Test-time Loss Landscape Adaptation for Zero-Shot Generalization in Vision-Language Models
Aodi Li, Liansheng Zhuang, Xiao Long, Minghong Yao, Shafei Wang
TL;DR
This work tackles zero-shot generalization under distribution shift for vision–language models by rethinking test-time adaptation through loss landscapes. It introduces Test-time Loss Landscape Adaptation (TLLA), a two-stage approach that first uses Sharpness-Aware Prompt Tuning (SAPT) to locate a training flat minimum, then applies Sharpness-based Test Sample Selection (STSS) to pick augmented test views whose landscapes align with that minimum, avoiding test-time backpropagation. Empirical results on domain generalization and cross-dataset benchmarks show state-of-the-art performance with substantial reductions in computation compared to prompt-tuning baselines, e.g., gains of $5.32$–$6.98$ percentage points on ImageNet variants and improvements across multiple datasets. Theoretical analysis provides a generalization bound framed by the loss-landscape distance between training and test distributions, supporting the intuition that alignment of flat minima yields more reliable predictions, especially for data closer to the training distribution.
Abstract
Test-time adaptation of pre-trained vision-language models has emerged as a technique for tackling distribution shifts during the test time. Although existing methods, especially those based on Test-time Prompt Tuning (TPT), have shown promising results, their high computational cost associated with parameter optimization presents challenges for scalability and practical application. This paper unveils the unnecessary nature of backpropagation in existing methods from a loss landscape perspective. Building on this insight, this paper proposes a simple yet effective framework called Test-time Loss Landscape Adaptation (TLLA).

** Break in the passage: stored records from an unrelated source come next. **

Calculations on Sc13Mg3 (Amm2) with r2SCAN yield a Sc 3d orbital occupancy per atom of 1.9 and an occupied Sc 3d band center relative to the Fermi level of -0.89 eV.

Calculations on TaAg₂CsTe₄ (Ama2) with r2SCAN+rVV10 yield a Cs 5p orbital occupancy per atom of 6.0, a centroid of the occupied Cs 5p PDOS (E_VBM = 0) of -8.72 eV, an Ag 4d orbital occupancy per atom of 9.8, a centroid of the occupied Ag 4d PDOS (E_VBM = 0) of -4.32 eV, a Ta 5d orbital occupancy per atom of 4.0 and a centroid of the occupied Ta 5d PDOS (E_VBM = 0) of -2.47 eV.

Calculations on NbC2H6SeCl5 (Cmc21) with r2SCAN+rVV10 yield a Nb 4d orbital occupancy per atom of 3.5, a C 2p orbital occupancy per atom of 3.4, a centroid of the occupied C 2p PDOS (E_VBM = 0) of -4.22 eV, a H 1s orbital occupancy per atom of 0.7, a centroid of the occupied H 1s PDOS (E_VBM = 0) of -5.15 eV and a Se 4p orbital occupancy per atom of 3.9.

Calculations on CdMg₂S₃ (Fdd2) with r2SCAN yield a Cd 4d orbital occupancy per atom of 10, a centroid of the occupied Cd 4d PDOS (E_VBM = 0) of -7.04 eV, a S 3p orbital occupancy per atom of 5.4 and a centroid of the occupied S 3p PDOS (E_VBM = 0) of -1.51 eV.

Calculations on Na4CdU3N8 (R-3m) with r2SCAN yield a N 2p orbital occupancy per atom of 3.9 and a centroid of the occupied N 2p PDOS (E_VBM = 0) of -2.16 eV.

Calculations on BaU2S5 (P21/c) with r2SCAN yield a Ba 5p orbital occupancy per atom of 6.0, a centroid of the occupied Ba 5p PDOS (E_VBM = 0) of -12.90 eV, a U 6d orbital occupancy per atom of 2.3, a U 5f orbital occupancy per atom of 2.9, a centroid of the occupied U 5f PDOS (E_VBM = 0) of -0.89 eV and a S 3p orbital occupancy per atom of 4.6.

With r2SCAN+rVV10, we obtain for CrCsGeTe₃ (P2₁/m) a Ge 4p orbital occupancy per atom of 2.4, a Te 5s orbital occupancy per atom of 1.8, a centroid of the occupied Te 5s PDOS (E_VBM = 0) of -11.05 eV, a Te 5p orbital occupancy per atom of 4.5 and a centroid of the occupied Te 5p PDOS (E_VBM = 0) of -2.53 eV.

Calculations on AgPd₇Se₂ (I4/mmm) with r2SCAN yield a Pd 4d orbital occupancy per atom of 9.3, an occupied Pd 4d band center relative to the Fermi level of -2.67 eV, an Ag 4d orbital occupancy per atom of 9.9, an occupied Ag 4d band center relative to the Fermi level of -4.07 eV, a Se 4p orbital occupancy per atom of 4.2 and an occupied Se 4p band center relative to the Fermi level of -5.65 eV.

Calculations on MgSr₃I₆Br₂ (C2/m) with r2SCAN+rVV10 yield an I 5p orbital occupancy per atom of 5.7, a centroid of the occupied I 5p PDOS (E_VBM = 0) of -1.24 eV, a Br 4p orbital occupancy per atom of 5.8 and a centroid of the occupied Br 4p PDOS (E_VBM = 0) of -1.93 eV.

With r2SCAN+U, we obtain for Ba2YWO6 (C2/m) an O 2p orbital occupancy per atom of 5.0 and a centroid of the occupied O 2p PDOS (E_VBM = 0) of -4.08 eV.

Calculations on C₈H₆BCl₂N (P-1) with r2SCAN+rVV10 yield a N 2p orbital occupancy per atom of 3.4, a centroid of the occupied N 2p PDOS (E_VBM = 0) of -6.34 eV, a Cl 3p orbital occupancy per atom of 5.1 and a centroid of the occupied Cl 3p PDOS (E_VBM = 0) of -3.18 eV.

Calculations on Al₂Ti₄CO (P-3m1) with r2SCAN yield a Ti 3d orbital occupancy per atom of 2.8, an occupied Ti 3d band center relative to the Fermi level of -2.13 eV, an Al 3p orbital occupancy per atom of 2.3, an occupied Al 3p band center relative to the Fermi level of -2.87 eV, a C 2p orbital occupancy per atom of 3.3 and an occupied C 2p band center relative to the Fermi level of -3.49 eV.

Calculated properties

Si2CGe in Pmc21, neutral C vacancy (site 2 of 2), 32-atom cell, from the pure elements | MACE-MPA-0 (machine-learned potential) (remark: doubtful: it relaxed to a cell whose proportions differ from the given one's by over 8%) | formation enthalpy 0.55 eV
CaMgSi2P4(100) in #82, 6.3 Å thick film | optB88-vdW | IP 5.73 eV
LaIrGe in #194 | PET-OMAD-S (machine-learned potential) | elastic stiffness coefficient c11 150.8 GPa | elastic stiffness coefficient c12 166.1 GPa | elastic stiffness coefficient c13 82.32 GPa | elastic stiffness coefficient c33 86.77 GPa | elastic stiffness coefficient c44 15.73 GPa
Y2ScAlO6(010) in #14, 8.3 Å thick film | DFT (r2SCAN) | CBM depth below vacuum 2.30 eV
BaAu2(110) in #141, 9.4 Å thick film | DFT (r2SCAN) | vacuum work function 2.67 eV
MnIr2Al3 in #123, substitutional Pb on the Al site (PbAl) (8-fold site), site fraction 1/12 | MS-B86bl | density of states within about 0.4 eV of the Fermi energy 0.309 states/eV per atom | spin polarization P close to the Fermi level -18.42 % | net magnetic moment of the simulation cell (spin only) 10.58 Bohr magnetons | largest on-site spin moment 2.740 Bohr magnetons
Y2C (yttrium hypocarbide), (001) film, t ≈ 8 Å, outermost Y atoms replaced with Sc | MS0 | density of states within about 0.2 eV of the Fermi energy 0.559 states/eV per atom
Pt2Ni8Ga(100) in #12, 12.3 Å thick film | DFT (PBEsol) | specific surface energy 2.70 J/m2
LaAlTa2O8 in #8, neutral native Al interstitial (Al_i), 24-atom supercell | optB86b-vdW | net magnetic moment of the simulation cell (spin only) 0.980 Bohr magnetons | largest on-site spin moment 0.288 Bohr magnetons
BaPdCuSi in R3m, Ag substituting for Cu, 12.5% Ag | DFT (r2SCAN) | unit-cell parameter a 4.278 Å | unit-cell edge length c 16.95 Å | average bond length at the dopant site (6 nearest neighbors) 2.669 Å | atomic volume change ΔΩ/Ω0 0.851 %
VP4 (vanadium tetraphosphide) in #15, (001) surface plane, 10.8 Å thick film | DFT (LDA) (remark: doubtful: it includes the strain energy of another functional's geometry) | specific surface energy 1.23 J/m2
La2ReO5(100) in #87, 8.9 Å thick film | vdW-DF2 | IP 3.04 eV
Mn3Ru2CoAs3(010) in #38, 11.0 Å thick film | DFT (PBEsol) | density of states within about 0.2 eV of the Fermi energy 0.743 states/eV per atom | spin polarization P close to the Fermi level -22.91 % | largest on-site spin moment 3.590 Bohr magnetons
TiMn2Pt3 in Cmmm | DFT (r2SCAN) (remark: not the ground state; doubtful) | volume per atom 15.0 A^3/atom
hafnon (hafnium(IV) silicate), substitutional Sn on the Si site (SnSi), site fraction 1/8 | DFT (LDA) | calculated largest gap near EF 4.236 eV | calculated E_LUMO − E_HOMO 4.236 eV [observed: undoped HfSiO4 (amorphous): band gap = 6.0 eV]
KCuTe in P63/mmc | DFT (LDA) (remark: doubtful: it includes the strain energy of another functional's geometry) | ΔHf -0.50 eV/atom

gaseous (CH3)2CHNC(N(CH3)2)NC(CH3)2 / ωB97M-V//ωB97X-D3(BJ) (remark: not checked against measurements) / adiabatic ionisation energy: 7.21 eV
gaseous ScCl(NHMe), name: chloro(methylamido)scandium / ωB97M-V//ωB97X-D3(BJ) (remark: not checked against measurements) / adiabatic ionisation energy: 6.16 eV
gaseous (CH3)2CNH2 / ωB97M-V//ωB97X-D3(BJ) (remark: not checked against measurements) / adiabatic ionisation energy: 5.21 eV
gaseous TiF2Cl, name: chlorodifluorotitanium / CCSD(T)//ωB97X-D3(BJ) (remark: not checked against measurements; a large triples correction) / adiabatic ionisation energy: 9.25 eV
gaseous CH3CH2NHCH2CH2 / ωB97M-V//ωB97X-D3(BJ) (remark: not checked against measurements) / adiabatic ionization potential with rearrangement of the cation: 4.72 eV
gaseous ZnCl2, name: zinc dichloride / PBE0-D3(BJ)//ωB97X-D3(BJ) (remark: not checked against measurements) / adiabatic ionisation energy: 11.44 eV / vertical first electron affinity: 0.31 eV / adiabatic electron affinity (EA_a): 1.14 eV / vertical electron detachment energy of the anion: 2.38 eV
gaseous Cu(NMe2), name: (dimethylamido)copper / B2GP-PLYP-D3(BJ)//ωB97X-D3(BJ) (remark: not checked against measurements; a structure keeps a stray imaginary mode) / adiabatic ionisation energy: 6.78 eV
gaseous TiCl2(StBu), name: (tert-butanethiolato)dichlorotitanium / ωB97M-V//ωB97X-D3(BJ) (remark: not checked against measurements) / adiabatic ionisation energy: 7.69 eV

Simulation summary

r2SCAN+rVV10 gives GaEt3 adsorbed on bare RuAl(110) (coverage 1.00 per nm², intact) (remark: partly dissociated, with a bond stretched by over 18%; at best metastable, as a reacted form is lower in r2SCAN+rVV10) a largest change in C-C bond length on adsorption of -0.010 Å.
| Compound | Functional | Remark | ΔE_rxn (species adsorbed separately) [eV] |
|---|---|---|---|
| elementary step MoNF4* → MoNF3* + F* on β-Mo2N(001) (Mo/N termination) | r2SCAN+rVV10//rev-vdW-DF2 | this method puts whole depositions too far uphill | -0.60 |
First-principles data

formula, symmetry, system, method, remark, result, measured
AgAlMgTe3, "Cm, no. 8", -, r²SCAN, -, hole eff. mass (directional harmonic avg.) 0.658 m0, -
Al, "R-3m, no. 166", 5 GPa, r²SCAN, -, density 2.950 g/cm^3; average nearest-neighbour interatomic distance 2.768 Å; minimum distance from Al to any other atom 2.768 Å, "Al (cubic, Fm-3m) at ambient pressure: density = 2.7 g/cm³ (293 K)"
Au3La4Zn, "Pmm2, no. 25", -, PBEsol, -, "electronic density of states near the Fermi level (within about 0.2 eV) 0.902 states/eV per atom; GH 13.09 GPa; Hill Young's modulus EH 36.81 GPa; Voigt-Reuss-Hill Poisson ratio ν_VRH 0.406; speed of sound (longitudinal, polycrystalline) 2.947 km/s; transverse elastic wave velocity in the polycrystal 1.174 km/s", -
IrTi3, "Immm, no. 71", -, HSE06, -, "speed of sound (longitudinal, polycrystalline) 5.791 km/s; transverse elastic wave velocity in the polycrystal 3.211 km/s; Debye characteristic temperature from elastic data 427.3 K", "IrTi3 (Pm-3n): Debye temperature = 239 K (polycrystal, calorimetric, T³ term of the low-temperature heat capacity)"
Al4Co2CuNi, "R-3m, no. 166", -, MACE-MPA-0 (machine-learned potential), -, E_form -0.50 eV per atom, -
Ge3Nb2Zr2, "C2/m, no. 12", -, HISS, -, electronic density of states near the Fermi level (within about 0.2 eV) 0.322 states/eV per atom, -
Co2Nb5TaW4, "I4mm, no. 107", -, r²SCAN, "doubtful: a missing or small moment may come from starting with too little spin, or none", electronic density of states near the Fermi level (within about 0.4 eV) 0.854 states/eV per atom, -
Ag2CaLi2P2, "R-3m, no. 166", "(10-10) in-plane biaxial strain of -2.4%, no out-of-plane cell relaxation", HSE06, -, computed Eg 0.00 eV, -
HfFeSb, P63mc, -, SevenNet-0 (machine-learned potential), -, GH 34.16 GPa; Hill Young's modulus EH 94.22 GPa; elastic stiffness coefficient c11 191.3 GPa; elastic stiffness coefficient c12 140.1 GPa; elastic stiffness coefficient c13 93.33 GPa; elastic stiffness coefficient c33 157.3 GPa, -
Zn5CdSiO8, Immm, -, PBEsol, -, E_form -1.60 eV per atom, -
VFeCoGa, F-43m, +1.6% uniaxial strain along [001], WC, -, electronic density of states near the Fermi level (within about 0.2 eV) 0.798 states/eV per atom; Fermi velocity averaged over the Fermi surface 1.465 10⁵ m/s; spin polarization around the Fermi energy 81.40 %; largest atomic spin magnetic moment 0.547 μ_B, -
As2CrSe6, "R3, no. 146", biaxially strained by +2.4% in the (0001) plane, LDA, "doubtful: the run may have ended in a false, metastable or unconverged electronic or spin state", electronic density of states near the Fermi level (within about 0.2 eV) 1.149 states/eV per atom; largest atomic spin magnetic moment 0.000 μ_B, -
AuCu4Ni2, P-1, -, HSE06, -, minimum optical phonon frequency ω_min at the Γ point (imaginary modes negative) 110.3 1/cm, -
Cl3Np, "P6_3/m, no. 176", under uniaxial strain of +0.5% in the [0001] direction, MACE-MPA-0 (machine-learned potential), -, mean atomic volume 25.9 Å^3/atom, unstrained Cl3Np (P63/m): volume = 25.36 Å³/atom (diffraction)
BiNbO4, Cmcm, on the lattice of BiVO4, r²SCAN, -, average nearest-neighbour interatomic distance 1.915 Å; average of the 4 shortest interatomic distances from the Nb site 1.843 Å, -
Al4CuO8Zn, "F-43m, no. 216", 8 GPa, AM05, -, computed Eg 0.00 eV, -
InAl2PAs2 (I-4m2) | PET-OMat-S+D3(BJ) (machine-learned potential) (remark: without LO-TO splitting) | highest zone-center phonon: 404 cm-1
PbFCl-type SrFBr | PBEsol (remark: without LO-TO splitting) | highest zone-center phonon: 288 cm-1
GaAl2As2Sb (I-4m2) | PBEsol (remark: without LO-TO splitting) | highest zone-center phonon: 365 cm-1
WMo (P4/nmm, No. 129) | PET-OMAD-S (machine-learned potential) (remark: without LO-TO splitting) | highest zone-center phonon: 233 cm-1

First-principles data

Compound & Space group & Functional & High-frequency relative permittivity & Lattice contribution to the static dielectric constant & Optical refractive index & Refractive index anisotropy (Δn) & sub-bandgap reflectance & Electronic polarizability volume [Å³ per formula unit] \\
\hline
SrRuO3 & Cm & PBEsol+U & 11.9 & 21.4 & 3.45 & 1.739 & 0.303 & 11.8 \\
DFT results

amorphous HfO2 film surface with an areal OH density of 6.7/nm², reaction O-H* + Hf(OtBu)4 → O-Hf(OtBu)3* + tBuOH (Hf(OtBu)4 = tetrakis(tert-butoxo)hafnium) at a full inhibitor layer of trimethoxy(propyl)silane (bound by Si(nPr)(OMe)3 + H* → SiC5H13O2* + CH4O; 2.5 per nm²), less one molecule per cell,, 1.19 nm² periodic slab model / HSE06-D3(BJ)//r2SCAN+rVV10 (remark: not checked against measurements; one patch of a glass that a learned potential made) / final-state energy with products adsorbed, relative to reactants at infinite separation: -0.33 eV / ΔEr for non-interacting reactants going to non-interacting products: 0.13 eV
## Y$_3$PdAg$_2$ (space group #123), (110) surface, 10.0 Å film
r2SCAN+SOC results
electronic density of states near the Fermi level (within about 0.2 eV): 0.783 states/eV per atom

## La$_2$PtAs$_2$ (space group #194), substitutional bismuth on the arsenic site (BiAs) (6-fold site), 1 in 12
PET-OMAD-S (machine-learned potential) results
substitution energy E$_{sub}$: 0.97 eV

## SrLa$_5$Ag$_6$ (space group #65), (010) surface, 8.0 Å film
DFT-r2SCAN results
work function Φ: 2.90 eV

## GaAl5N6 (space group P3m1), neutral Al-on-Ga antisite, 48-atom cell, from the pure elements
PET-OMat-S+D3(BJ) (machine-learned potential) results
E$_f$: -1.92 eV

## Ga4SnSb2Se (space group I-42m), S substituting for Sb, 1 in 8
DFT-HSE06 results
calculated widest band gap in the vicinity of the Fermi level: 0.429 eV
calculated electronic gap between occupied and empty levels: 0.000 eV

## TiMo$_3$ (space group #225), substitutional tantalum on the titanium site (TaTi), 1 in 8
HISS results
electronic density of states near the Fermi level (within about 0.4 eV): 0.657 states/eV per atom

## Zr2WTiTe8 (space group C2/m)
MS-B86bl results
electronic density of states near the Fermi level (within about 0.4 eV): 0.552 states/eV per atom

## HfCo6Ga5 (space group Cmmm)
DFT-r2SCAN results
electronic density of states near the Fermi level (within about 0.4 eV): 0.474 states/eV per atom
spin polarization around the Fermi energy: 12.56 %
maximum spin magnetic moment on a single atom: 0.682 μB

Simulation summary

crystal & symmetry & system & method & result \\
\hline
YTaN2O & Pmc21 & - & MACE-MPA-0 (machine-learned potential) & elastic Debye temperature 355.4 K \\
ZrNbRh6 & P63/mmc & - & r2SCAN & lattice constant a 5.525 Å; lattice constant c 8.955 Å \\
Ca2MnI6 & - & Cu substituting for Mn in a sheet, 1 in 4 & HSE06 & net spin moment of the cell 16 μB; largest spin moment on one atom 4.724 μB \\
CoPt6Ni5 & P4/mmm & neutral Pt vacancy (V_Pt) (next to 2 Co, 6 Ni and 4 Pt), 48-site supercell, all Δμ = 0 relative to the elemental phases & r2SCAN & defect formation energy 1.85 eV \\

According to PBEsol, HfW<sub>2</sub>N (No. 129) (remark: without LO-TO splitting) has a highest zone-center phonon frequency of 587 cm-1.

formula, space group, case, method, result
In2GaAs3, C2221, "(110) surface, 5.7 Å film", r2SCAN, VBM depth below vacuum 4.6 eV
ThPbBr6, "P-31c, trigonal", -, PBEsol, ω_max(Γ) of the simulation cell 206.6 cm⁻¹; hole effective mass m_h* harmonically averaged over directions 0.607 m_0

{"compound": "amorphous Si3N4 surface with 4.3 NH2 nm⁻² and 4.3 NH nm⁻²", "system": "(cyclopentadienyl)tris(dimethylamido)hafnium adsorbed on a full inhibitor layer of pivalic acid (bound by tBuCOOH + NH2* → C5H9O2* + NH3; 3.4 per nm²), less one molecule per cell,, 1.16 nm² periodic slab model", "method": "r2SCAN+rVV10", "remark": "not checked against measurements; one patch of a glass that a learned potential made; the slab has a lower form", "molecular ΔE_ads (negative for binding) [eV]": -0.82}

TLLA leverages the relative position between the training minimum and test loss landscapes to guide the adaptation process, avoiding the update of model parameters at test time. Specifically, it mainly consists of two main stages: In the prompt tuning stage, a Sharpness-Aware Prompt Tuning (SAPT) method is introduced to identify the training flat minimum, setting the foundation for the subsequent test-time adaptation; In the test stage, a Sharpness-based Test Sample Selection (STSS) approach is utilized to ensure the alignment of flat minima within the training loss landscape and each augmented test sample's loss landscape. Extensive experiments on both domain generalization and cross-dataset benchmarks demonstrate that TLLA achieves state-of-the-art performances while significantly reducing computational overhead. Notably, TLLA surpasses TPT by an average of 5.32\% and 6.98\% on four ImageNet variant datasets when employing ResNet50 and ViT-B/16 image encoders, respectively. The code will be available soon.